[To do] Using the text on the energy decay of the solution, decide whether each of these statements agrees with it, answering yes or no and quoting exactly the words that settle the matter: (a) the set is introduced in order to get the energy decay of the solution; (b) the idea that is adapted before Lemma 3.1 is that of Vitillaro; (c) the proof begins by relying on (14) and (20).

[Study text]
══════════
In order to get the energy decay of the solution, we introduce the following set:

${\mathrm{\Sigma}}_{1}=\{(\lambda ,E)\in {R}^{2}|0<\lambda <{\lambda}_{1},0<E<{E}_{1}\},$

(20)

where ${\lambda}_{1}={(p{B}_{1}^{p})}^{-\frac{1}{p-2}}$, ${E}_{1}=(\frac{1}{2}-\frac{1}{p}){\lambda}_{1}^{2}$. Obviously, ${\mathrm{\Sigma}}_{1}\subset {\mathrm{\Sigma}}_{0}$.

Adapting the idea of Vitillaro [35], we have the following lemma.

**Lemma 3.1** *Suppose that* *u* *is the solution of* (1)-(5), ${u}_{0}\in V$, ${u}_{1}\in {L}^{2}$ *and* $(\parallel {u}_{0xx}\parallel ,E(0))\in {\mathrm{\Sigma}}_{1}$, *then* $(\parallel {u}_{xx}(t)\parallel ,E(t))\in {\mathrm{\Sigma}}_{1}$, *for* $t\ge 0$.

**Lemma 3.2** *Under the condition of Lemma * 3.1

*and* $p>2$,

*then*,

*for* $t\ge 0$,

${\parallel {u}_{xx}\parallel}^{2}\ge 2|u(l,t){|}^{p},$

(21)

$E(t)\ge \frac{p-1}{2p}{\parallel {u}_{xx}\parallel}^{2}\ge \frac{p-1}{p}|u(l,t){|}^{p},$

(22)

$E(t)\ge {C}_{3}({\parallel {u}_{xx}\parallel}^{2}+|{u}_{xx}(l,t){|}^{2}).$

(23)

*Proof* By (14) and (18), we have

$\begin{array}{rcl}E(t)& \ge & \frac{1}{2}{\parallel {u}_{xx}\parallel}^{2}-\frac{1}{p}|u(l,t){|}^{p}\ge \frac{1}{2}{\parallel {u}_{xx}\parallel}^{2}-|u(l,t){|}^{p}\\ \ge & \frac{1}{2}{\parallel {u}_{xx}\parallel}^{2}-{B}_{1}^{p}{\parallel {u}_{xx}\parallel}^{p}=G(\parallel {u}_{xx}\parallel ),\end{array}$

(24)
══════════
[Record excerpts]
DFT results

Compound	Symmetry	System	measured	Method	Remark	Result
BPSG with an atomic ratio B:P:Si = 3:2:14 (modeled as Si<sub>28</sub>B<sub>6</sub>P<sub>4</sub>O<sub>75</sub>)	-	reaction Si-O + HF → Si-F + H-O of one molecule with one Si-O bond, single site chosen for a low-energy product: bond length 1.61 Å, Si under attack bound to 4 O, departing O bound to 1 B and 1 Si with a bond angle of 130°	-	PBE0-D3(BJ) on r²SCAN+rVV10 geometries	the glass is a bond-switching model	theoretical zone-center band gap of the bare supercell before adding the molecule 7.73 eV; theoretical Γ–Γ gap of the periodic cell at the reactant-complex geometry 7.76 eV; theoretical Γ-point band gap of the cell at the transition state 7.69 eV; theoretical E<sub>g</sub>(Γ) of the product cell 7.67 eV
step in which adsorbed AlI<sub>3</sub> and adsorbed CuI react to give adsorbed AlI<sub>4</sub> and adsorbed Cu on Al-terminated θ-CuAl<sub>2</sub>(001)	-	-	-	harmonic transition-state theory on RPBE//rev-vdW-DF2	further bonds break past the saddle	log10(k<sub>f</sub>/s⁻¹) at 200 °C, per site at unit coverages 0.9; log10(k<sub>f</sub>/s⁻¹) at 300 °C, per site at unit coverages 3.0; log10(k<sub>f</sub>/s⁻¹) at 400 °C, per site at unit coverages 4.4
polar orthorhombic (Pca21) HfO2 with Ca on 3.12% of the cation sites and compensating vacancies on 1.56% of the O sites	-	(111) film at +2% biaxial strain, one quasi-random Hf31CaO63 cell, single domain, axis 1 the long one and 3 along the polarization as counted from fluorite	-	r2SCAN meta-GGA	not checked against measurements	elastic modulus C11 269 GPa; elastic modulus C22 377 GPa; elastic modulus C33 379 GPa; elastic modulus C23 113 GPa; elastic modulus C13 68 GPa; elastic modulus C12 98 GPa
amorphous SiO_x (x = 1.75) in a supercell of composition Si<sub>40</sub>O<sub>70</sub>	-	reaction Si-O + HF → Si-F + H-O of one molecule with one Si-O bond, single bond of length 1.65 Å chosen for a low saddle-point energy, nearest neighbours 3 O and 1 Si for the attacked Si and 2 Si for the leaving O, angle at the latter 135°	-	r²SCAN+rVV10	the glass is a bond-switching model	ΔE<sub>ZPE</sub> (free gas + empty glass → pre-reactive complex) 0.07 eV; ΔE<sub>ZPE</sub> at the TS (vs. free gas + empty glass) -0.01 eV; ΔE<sub>ZPE</sub> for the reaction (starting from the free gas and the empty glass) 0.10 eV
double-layer SnS<sub>2</sub> with a 180° interlayer rotation and atomic planes stacked AbC CbA from bottom to top	-	ε<sub>xx</sub> = ε<sub>yy</sub> = -4%, atomic planes listed from the bottom, A/B/C for anions and a/b/c for cations	-	r²SCAN+rVV10	not checked against measurements	relative energy ΔE (reference: AbC AcB stacking) 62.43 meV per unit cell; spacing of the atomic planes bounding the van der Waals gap 3.735 angstrom
gaseous POBr	-	name: bromooxophosphorus	-	ωB97M-V//ωB97X-D3(BJ)	-	ground-state multiplicity 1
clean GaN(11-20)	-	neutral Ge atom on Ga's site, 1.14 nm² cell	-	r²SCAN+rVV10	the reference has a trapped carrier, so it depends on that one's depth	Bader charge of the Ge atom (in the top atomic layer) 1.51 e; Bader charge of the Ge atom (in the second atomic layer) 2.06 e; Bader charge of the Ge atom (in the third atomic layer) 2.06 e; Bader charge of the Ge atom (in the fourth atomic layer) 2.06 e; Bader charge of the Ge atom (in the fifth atomic layer) 2.06 e
O<sub>3</sub> on fluorinated anatase TiO<sub>2</sub>(101) (5.2 terminal and 5.2 bridging F per nm²)	-	0.86 intact molecules per nm²	-	r²SCAN+rVV10	-	Bader charge on the adsorbate (net, positive for electron loss) 0.01 e; vacuum level shift ΔE<sub>vac</sub> due to adsorption -0.19 eV
amorphous In-Ga oxide (In:Ga = 3:1)	-	In atom (bonded to 5 O at 2.04 to 2.35 Å), defect-free, quenched sample 3	-	LAK on r²SCAN geometries	such values missed their lab check, which had only other elements; a learned potential made the glass; the sign means little, as η is near 1	¹¹⁵In quadrupolar coupling constant C_Q -260 MHz
clean RuAl(110) slab	-	C atom (bonded to 3 H and C; C-C 1.52 Å) of intact adsorbed GaEt3, 1.00 nm⁻² coverage	-	PBEsol ΔSCF on r²SCAN+rVV10 geometries	not checked against measurements; partly dissociated, with a bond stretched by over 18%; at best metastable, as a reacted form is lower	C 1s core-level shift vs. C bonded to 3 H and C in gaseous TEGa (adsorbate-free surface work function added) -1.13 eV
the gas-phase dissociation BCl3(py) → BCl3 + pyridine	-	py: pyridine	-	B2GP-PLYP-D3(BJ)//ωB97X-D3(BJ)	not checked against measurements	bond cleavage energy at 0 K 1.15 eV
elementary step COH* + * → CO* + H* on Mo(321)	-	-	-	r²SCAN+rVV10//rev-vdW-DF2	the same calculation in rev-vdW-DF2 missed its lab check	activation barrier relative to the adsorbed reactant 0.54 eV
rock salt ZrC	Fm-3m	-	a = 4.68 Å (fcc)	GGA-PBEsol	-	lattice parameter a 4.669 angstrom
a free-standing (111) film of 5 cation layers cut from non-polar orthorhombic (Pbcn) HfO2	-	indexed on a 4.9 × 5.7 × 5.2 Å cell, at +1.5% biaxial strain, bare	-	r²SCAN+rVV10	not checked against measurements; the k-mesh can miss a band edge	electron affinity from the bulk CBM, averaged over both surfaces 2.52 eV
CoSi<sub>2</sub>	Fm-3m	self-supporting film (orientation (111), thickness 0.61 nm), 6 atomic planes, both surfaces ending in Si 0.77 Å above the adjacent Co plane as cut, ordered F overlayer adsorbed on the upper surface at a coverage of 8.2 atoms nm⁻²	-	r2SCAN meta-GGA	this method missed its lab check on elements' work functions; may not be converged in k-points	WF (avg. of top and bottom faces) 5.60 eV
══════════
[Solved exercise]
(a) Yes: "In order to get the energy decay of the solution, we introduce the following set"
(b) Yes: "Adapting the idea of Vitillaro [35], we have the following lemma."
(c) No: "By (14) and (18), we have"